As Jenny Diski wrote last year - awards are only good really for the one who wins, and for everyone else you lost, period. (And yeah, I know all the cliches about being nominated is great and how bringing attention is always good but sorry - we've all been in second place for something at some point and with the exception of the ALA's Newberrys, Caldecotts and Printzs, where there are Honor books as well as the winner, most second placers are lost in the dust and forgotten by the general public.)
What would be better for the literary world, I think, is if the internet was used to organize huge lists - not end of year lists that tell us what we expect to hear, but lists from tons of different lit bloggers/reviewers/critics - from the folks who pretty much only cover adult lit, to comic book reviewers, to fantasy and sci fi, to kid lit, mystery, romance, etc etc etc. that are all linked together. Want to look at ten different lists of great adult fiction in 2006? Or fifteen lists for young adult books or ten lists for comic books/graphic novels - well why not? I don't agree with the NBAs or the NBCCs and while I was impressed by the ALA for choosing a Newberry winner pretty much no one had heard of, again there was a ton of tortured family circumstances in that short list. The ALA judges like family drama too it seems - especially with missing parents. Well, what else was there out there that we should hear about?
What have we, the avidly reading public been missing while buried more than once in the fabulousness of MT Anderson, Cormac McCarthy, Thomas Pynchon, etc.
Those are the books I want to hear about. The ones that far too many of us never hear about and frankly, never will. I don't care if they win anything, I just want to read good books - many different good books and I don't see how all this awarding is helping me with that.
——————————
WORK ITEM ->
In the passage on book awards above, which writer is said to have remarked that awards are only good really for the one who wins?

DATA EXCERPTS ->
——————————
Mo 3.419 4.356 11.559
Mo 6.523 4.412 11.589
Mo 9.674 4.526 11.612
Mo 8.253 6.669 12.228
Mo 12.14 6.638 12.614
Mo 5.441 6.662 12.582
Mo 10.141 8.581 12.684
Mo 7.011 8.973 12.658
Mo 13.283 8.99 12.681
C 10.138 6.316 13.086
Mo 4.593 4.296 13.71
Mo 7.726 4.28 13.743
Mo 10.924 4.321 13.737
Mo 3.02 2.146 13.911
Mo 6.222 2.068 13.86
Mo 9.356 2.134 13.891
Mo 12.076 9.035 14.804
Mo 5.765 9.062 14.783
Mo 8.898 9.092 14.757
Mo 4.241 6.909 15.162
Mo 7.378 6.91 15.155
Mo 10.539 6.862 15.153
Mo 2.837 4.749 15.808
Mo 9.103 4.728 15.825
Mo 5.97 4.755 15.781
Mo 7.532 2.548 16.244
Mo 4.398 2.561 16.247
Mo 10.693 2.563 16.254
Mo 2.734 0.44 16.828
Mo 5.875 0.427 16.832
Mo 9.034 0.435 16.842
Mo 5.894 7.427 17.362
Mo 9.029 7.429 17.356
Mo 12.195 7.425 17.385
Mo 4.343 5.274 17.907
Mo 7.484 5.274 17.905
Mo 10.64 5.278 17.907
Mo 2.764 3.11 18.439
Mo 5.916 3.106 18.432
Mo 9.064 3.108 18.445
Mo 1.177 0.955 18.985
Mo 4.329 0.955 18.984
Mo 7.478 0.956 18.984
Mo 4.328 7.98 19.511
Mo 7.478 7.98 19.505
Mo 10.627 7.978 19.507
Mo 5.91 5.818 20.064
Mo 9.061 5.821 20.063
Mo 12.212 5.816 20.067
Mo 4.334 3.648 20.591
Mo 7.485 3.649 20.589
Mo 10.636 3.65 20.59
Mo 2.751 1.494 21.142
Mo 5.902 1.495 21.141
Mo 9.053 1.494 21.146
Mo 5.905 8.519 21.677
Mo 9.055 8.518 21.677
Mo 12.205 8.52 21.675
Mo 4.359 6.372 22.201
Mo 7.509 6.372 22.199
Mo 10.66 6.372 22.201
Mo 2.788 4.169 22.73
Mo 5.938 4.17 22.728
Mo 9.089 4.171 22.728
Mo 1.12 2.048 23.335
Mo 4.271 2.048 23.336
Mo 7.422 2.049 23.334
Mo 7.413 9.038 23.79
Mo 10.564 9.039 23.791
Mo 13.715 9.038 23.793

A periodic cell (CMo144), relaxed in r2SCAN with the first 24 atoms held:
145
Lattice="9.4523 0 0 4.7262 9.186 0 0 0 26.3686" pbc="T T T"
Mo 3.284 4.9 0.523
Mo 6.435 4.9 0.523
Mo 9.585 4.9 0.523
Mo 4.811 7.105 0.649
Mo 7.962 7.105 0.649
Mo 11.112 7.105 0.649
Mo 2.116 0.154 1.606
Mo 5.267 0.154 1.606
Mo 8.418 0.154 1.606
Mo 3.649 2.293 1.946
Mo 6.8 2.293 1.946
Mo 9.951 2.293 1.946
Mo 6.012 6.886 24.422
Mo 9.163 6.886 24.422
Mo 12.314 6.886 24.422
Mo 4.479 4.747 24.763
Mo 7.63 4.747 24.763
Mo 10.781 4.747 24.763
Mo 2.448 2.512 25.72
Mo 5.598 2.512 25.72
Mo 8.749 2.512 25.72
Mo 0.921 0.307 25.845
Mo 4.072 0.307 25.845
Mo 7.223 0.307 25.845
Mo 5.047 4.447 2.576
Mo 8.199 4.446 2.576
Mo 11.349 4.448 2.576
Mo 3.482 6.644 3.032
Mo 6.631 6.643 3.031
Mo 9.782 6.644 3.031
Mo 5.145 8.764 3.64
Mo 8.296 8.764 3.641
Mo 11.447 8.763 3.639
Mo 1.991 1.78 4.168
Mo 5.143 1.78 4.169
Mo 8.294 1.781 4.17
Mo 3.542 3.925 4.69
Mo 6.691 3.925 4.69
Mo 9.843 3.926 4.691
Mo 5.115 6.09 5.226
Mo 8.265 6.087 5.22
Mo 11.417 6.088 5.221
Mo 6.698 8.243 5.775
Mo 9.854 8.242 5.779
Mo 13.002 8.243 5.779
Mo 3.549 1.224 6.303
Mo 6.703 1.226 6.302
Mo 9.852 1.226 6.311
Mo 1.963 3.385 6.853
Mo 5.116 3.382 6.857
Mo 8.265 3.388 6.859
Mo 3.542 5.542 7.372
Mo 6.687 5.543 7.374
Mo 9.842 5.546 7.374
Mo 5.123 7.704 7.939
Mo 8.269 7.701 7.914
Mo 11.44 7.707 7.925
Mo 1.968 0.688 8.466
Mo 5.127 0.682 8.464
Mo 8.281 0.694 8.466
Mo 3.526 2.82 8.998
Mo 6.665 2.826 9.006
Mo 9.818 2.847 9.021
Mo 5.099 5.016 9.531
Mo 8.235 5.015 9.527
Mo 11.415 5.011 9.494
Mo 9.889 7.145 10.088
Mo 13.042 7.15 10.099
Mo 6.734 7.156 10.088
Mo 3.607 0.142 10.561
Mo 0.455 0.166 10.586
——————————
ANSWER FOR THE TASK ->
Jenny Diski